We are finally the 1%...of people in New Zealand that will be residing on the Northwest coast. We (me and my two friends from America who are on working holiday in New Zealand) will be working on a cycling trail so remote that we’re being helicoptered in.
I am currently sitting by a fire in a cabin made entirely of pine--the deck, dining room table, bunk beds, benches, and shelves. Because of this, everything not in pine sticks out. The 2012 bottle of Silverstone merlot, one red bowl, a yellow dust pan, and a green map on the wall of the very trail we are on, The Old Ghost Road near the Buller Gorge on the South Island of New Zealand. The cabin made of pine sits 1,200 meters high (around 4,000 feet) and when I gaze out (no “looking” here, it’s all “gazing” or “soaking up”), the mountains are below my eye level. We drove to Lyell Campground in the middle of nowhere, to then take a shiny red helicopter to the even-more-middle-of-nowhere. Our 1993 Toyota Carina that we call “Nana” will finally get some alone time for seven days. Wayne, the charming pilot, flew with the greatest of ease, sometimes using only one finger. He laughed when I tried to get in the pilot’s seat but didn’t play along for long. The ride started off beautiful and after about five minutes, turned to ridiculously breathtaking. It was like a laughable beauty, where circumstances become so extravagant that all one can do is laugh. We soared over mountain ranges and the Buller Gorge and said “Wow” and “Oooh, my” into our microphones attached to our shiny red ear muffs.
=-=-=
WHAT YOU ARE ASKED TO DO: Please say whether each of these statements agrees with the text about the cabin on The Old Ghost Road, answering yes or no and quoting the words that decide it: (a) the cabin sits 4,000 meters high; (b) the car called "Nana" is a 1993 Toyota Carina; (c) the bowl in the cabin is yellow.

DATA EXTRACT:
=-=-=
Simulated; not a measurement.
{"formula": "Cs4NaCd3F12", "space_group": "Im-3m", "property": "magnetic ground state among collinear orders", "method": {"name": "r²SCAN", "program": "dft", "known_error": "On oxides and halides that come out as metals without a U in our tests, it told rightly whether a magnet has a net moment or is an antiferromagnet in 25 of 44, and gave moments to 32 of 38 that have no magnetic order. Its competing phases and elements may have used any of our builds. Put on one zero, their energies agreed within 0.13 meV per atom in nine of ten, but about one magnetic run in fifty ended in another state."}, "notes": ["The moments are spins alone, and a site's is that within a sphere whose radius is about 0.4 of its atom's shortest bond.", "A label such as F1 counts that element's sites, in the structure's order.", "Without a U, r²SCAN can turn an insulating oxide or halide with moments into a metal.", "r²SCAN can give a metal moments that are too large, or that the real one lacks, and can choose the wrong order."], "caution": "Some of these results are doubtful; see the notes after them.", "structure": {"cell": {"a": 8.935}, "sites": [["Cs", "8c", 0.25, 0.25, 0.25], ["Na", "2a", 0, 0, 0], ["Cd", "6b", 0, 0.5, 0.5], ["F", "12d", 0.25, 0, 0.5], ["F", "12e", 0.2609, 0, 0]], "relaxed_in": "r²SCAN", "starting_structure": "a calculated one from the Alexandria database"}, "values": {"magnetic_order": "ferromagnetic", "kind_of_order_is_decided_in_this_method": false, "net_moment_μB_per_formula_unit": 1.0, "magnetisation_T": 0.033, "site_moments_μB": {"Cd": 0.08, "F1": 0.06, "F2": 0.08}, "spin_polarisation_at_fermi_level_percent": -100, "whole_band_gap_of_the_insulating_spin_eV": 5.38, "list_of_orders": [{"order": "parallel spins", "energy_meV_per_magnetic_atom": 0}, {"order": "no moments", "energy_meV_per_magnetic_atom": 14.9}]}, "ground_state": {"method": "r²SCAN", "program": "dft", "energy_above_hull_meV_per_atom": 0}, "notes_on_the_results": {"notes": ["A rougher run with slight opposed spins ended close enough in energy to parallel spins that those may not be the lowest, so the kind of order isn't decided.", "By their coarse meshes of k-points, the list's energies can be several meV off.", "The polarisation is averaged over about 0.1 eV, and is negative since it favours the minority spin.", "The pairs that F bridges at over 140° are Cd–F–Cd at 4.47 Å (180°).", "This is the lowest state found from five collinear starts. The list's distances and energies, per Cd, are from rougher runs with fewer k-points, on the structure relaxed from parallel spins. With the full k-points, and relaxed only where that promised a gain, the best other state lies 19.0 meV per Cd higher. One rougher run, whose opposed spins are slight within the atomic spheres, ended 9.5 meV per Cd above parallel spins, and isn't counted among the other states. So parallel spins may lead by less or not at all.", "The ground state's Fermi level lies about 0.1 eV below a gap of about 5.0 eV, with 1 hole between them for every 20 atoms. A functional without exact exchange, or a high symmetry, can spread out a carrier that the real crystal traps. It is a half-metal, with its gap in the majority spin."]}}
=-=-=
ANSWER BOX:
(a) No: "sits 1,200 meters high (around 4,000 feet)"
(b) Yes: "Our 1993 Toyota Carina that we call “Nana”"
(c) No: "one red bowl"